Hundreds of municipalities -- including Los Angeles and at least 36 other California cities -- have built or expanded camera networks since the attacks of Sept. 11, 2001. In most cases, Department of Homeland Security grants helped cover the cost.

In the most ambitious project, New York City police announced plans several years ago to link 3,000 public and private security cameras across Lower Manhattan designed to help deter, track and detect terrorists. The network is not yet complete.

How they affect crime is open to debate. In the largest U.S. study, researchers at UC Berkeley evaluated 71 cameras that San Francisco put in high-crime areas starting in 2005. Their final report, released in December, found "no evidence" of a drop in violent crime but "substantial declines" in property crime near the cameras.

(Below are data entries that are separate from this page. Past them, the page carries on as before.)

Computed values

SrSnP(001) slab [P4/nmm] by r²SCAN → surface energy 0.39 J/m2
LaPb [Pmmm] by r²SCAN → formation energy -0.74 eV/atom
SrCa2Sb2 [P-3m1] by r²SCAN+rVV10 → density 3.80 g/cm³, energy above competing phases -13 meV/atom, cohesive energy 3.64 eV/atom
NaLaNi3As3O [P4/nmm] by r²SCAN, from the Fermi surface → mean plasma frequency 3.80 eV
BaCd2 [Imma] by r²SCAN+rVV10 → density 6.47 g/cm³, energy above competing phases -47 meV/atom, cohesive energy 2.00 eV/atom, states at Fermi level 0.56 per eV per atom
Pd3W4Se4S10 [C2] by optB86b-vdW → density 6.61 g/cm³, energy above competing phases 44 meV/atom
BiSCl [P3m1] by r²SCAN+rVV10 with independent particles and r²SCAN+rVV10's gap, at long wavelengths → long-wave birefringence by independent particles 0.286, long-wave refractive index by independent particles 2.72
CsBaBi [P4/nmm], element: Cs by r²SCAN+rVV10, harmonic → frequency of the lowest optical phonon at the zone's centre by r2SCAN with dispersion forces (negative if imaginary) 25 cm⁻¹, highest phonon at Γ without the LO shift by r2SCAN 102 cm⁻¹, lowest phonon among the waves that double the cell (negative if imaginary) by r2SCAN 10 cm⁻¹, most imaginary phonon (negative, or 0 if there is none) by r2SCAN 0 cm⁻¹, top of the phonon spectrum by r2SCAN 113 cm⁻¹, mean phonon frequency by r2SCAN 57 cm⁻¹
ThRuBi [F-43m] by linear response in PBEsol → electron-phonon coupling λ 1.92
KCaICl2 [Cmcm] by r²SCAN+rVV10 → formation energy -2.32 eV/atom
ordered Na2.5Li0.5Bi [Pmm2] by r²SCAN+rVV10 → formation energy -0.47 eV/atom
ScTiAl2 [I4/mmm] by r²SCAN → net magnetic moment 0.42 μB/atom
TlPd2S3 [Pmm2] by HSE06 → computed band gap 0.00 eV
K2MgCl4 [P21] by r²SCAN → largest longitudinal piezoelectric stress coefficient 0.28 C/m², largest transverse coefficient e31,f of a clamped film 0.27 C/m², largest harvesting figure e31,f²/ε 0.9 GPa
KAlGe [P-6m2] by evGW0 → computed band gap 0.78 eV
RbNaSeO3 [P63mc] by derived from HSE06 and from the Bethe-Salpeter equation (on r²SCAN's bands) → photon energy of the lowest singlet exciton, which lies its binding energy below the least direct gap in HSE06 4.00 eV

Only a few communities have said no. In February, the city council in Cambridge, Mass., voted not to use eight cameras already purchased with federal funds for fear police would improperly spy on residents. Officials in nearby Brookline are considering switching off a dozen cameras for the same reason.

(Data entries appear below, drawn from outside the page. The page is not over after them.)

First-principles data

At the r²SCAN level, tetragonal Ni2MgK3F9 (P4/mmm) shows a largest single-site spin moment (m_max) of 1.780 μ_B.

According to PBE+U, rhombohedral MnFe2AsO6 (R3) has a largest single-site spin moment (m_max) of 4.600 μ_B.

According to PBE+U, rhombohedral Ni3LaB4O12 (R32) has a largest single-site spin moment (m_max) of 1.670 μ_B.

At the r²SCAN level, orthorhombic MnRbSbO4 (Pnma) shows a largest single-site spin moment (m_max) of 4.450 μ_B.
Simulation summary

- CrRaS2 (#129): DFT-PBEsol (remark: without LO-TO splitting) highest zone-center phonon frequency 321 cm⁻¹
- Pt2YGe2 (#129), external pressure of 9 GPa: DFT-PBEsol (remark: without LO-TO splitting) highest zone-center phonon frequency 305 cm⁻¹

DFT results

Q: What does LAK give for rock-salt titanium mononitride in Fm-3m, No. 225 (biaxially strained by +1.2% in the (111) plane)?
A: The calculated band gap is 0.00 eV.
As measured, unstrained TiN (rock-salt (B1), Fm-3m) has a band gap of 0 eV (a metal, no gap).

Task: estimate the PBEsol result for trigonal ordered Si0.5Ge0.25Sn0.25 in P3m1, No. 156 (P = 1 GPa).
Answer: calculated band gap 0.00 eV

Lancaster is different, and not just because it sits amid the rolling hills and rich farms of Pennsylvania Dutch country.

Laid out in 1730, the whole town is 4 square miles around a central square. Amish families still sell quilts in the nation's oldest public market, and the Wal-Mart provides a hitching post to park a horse and buggy. Tourists flock to art galleries and Colonial-era churches near a glitzy new convention center.

But poverty is double the state's average, and public school records list more than 900 children as homeless. Police blame most of last year's 3,638 felony crimes, chiefly thefts, on gangs that use Lancaster as a way station to move cocaine, heroin and other illegal drugs along the Eastern Seaboard.

"It's not like we're making headlines as the worst crime-ridden city in the country," said Craig Stedman, the county's district attorney. "We have an average amount of crime for our size."

In 2001, a local crime commission concluded that cameras might make the city safer. Business owners, civic boosters and city officials formed the Lancaster Community Safety Coalition, and the nonprofit organization installed its first camera downtown in 2004.

Raising money from private donors and foundations, the coalition had set up 70 cameras by last year. And the crime rate rose.

Officials explained the increase by saying cameras caught lesser offenses, such as prostitution and drunkenness, that otherwise often escape prosecution. The cameras also helped police capture and convict a murderer, and solve several other violent crimes.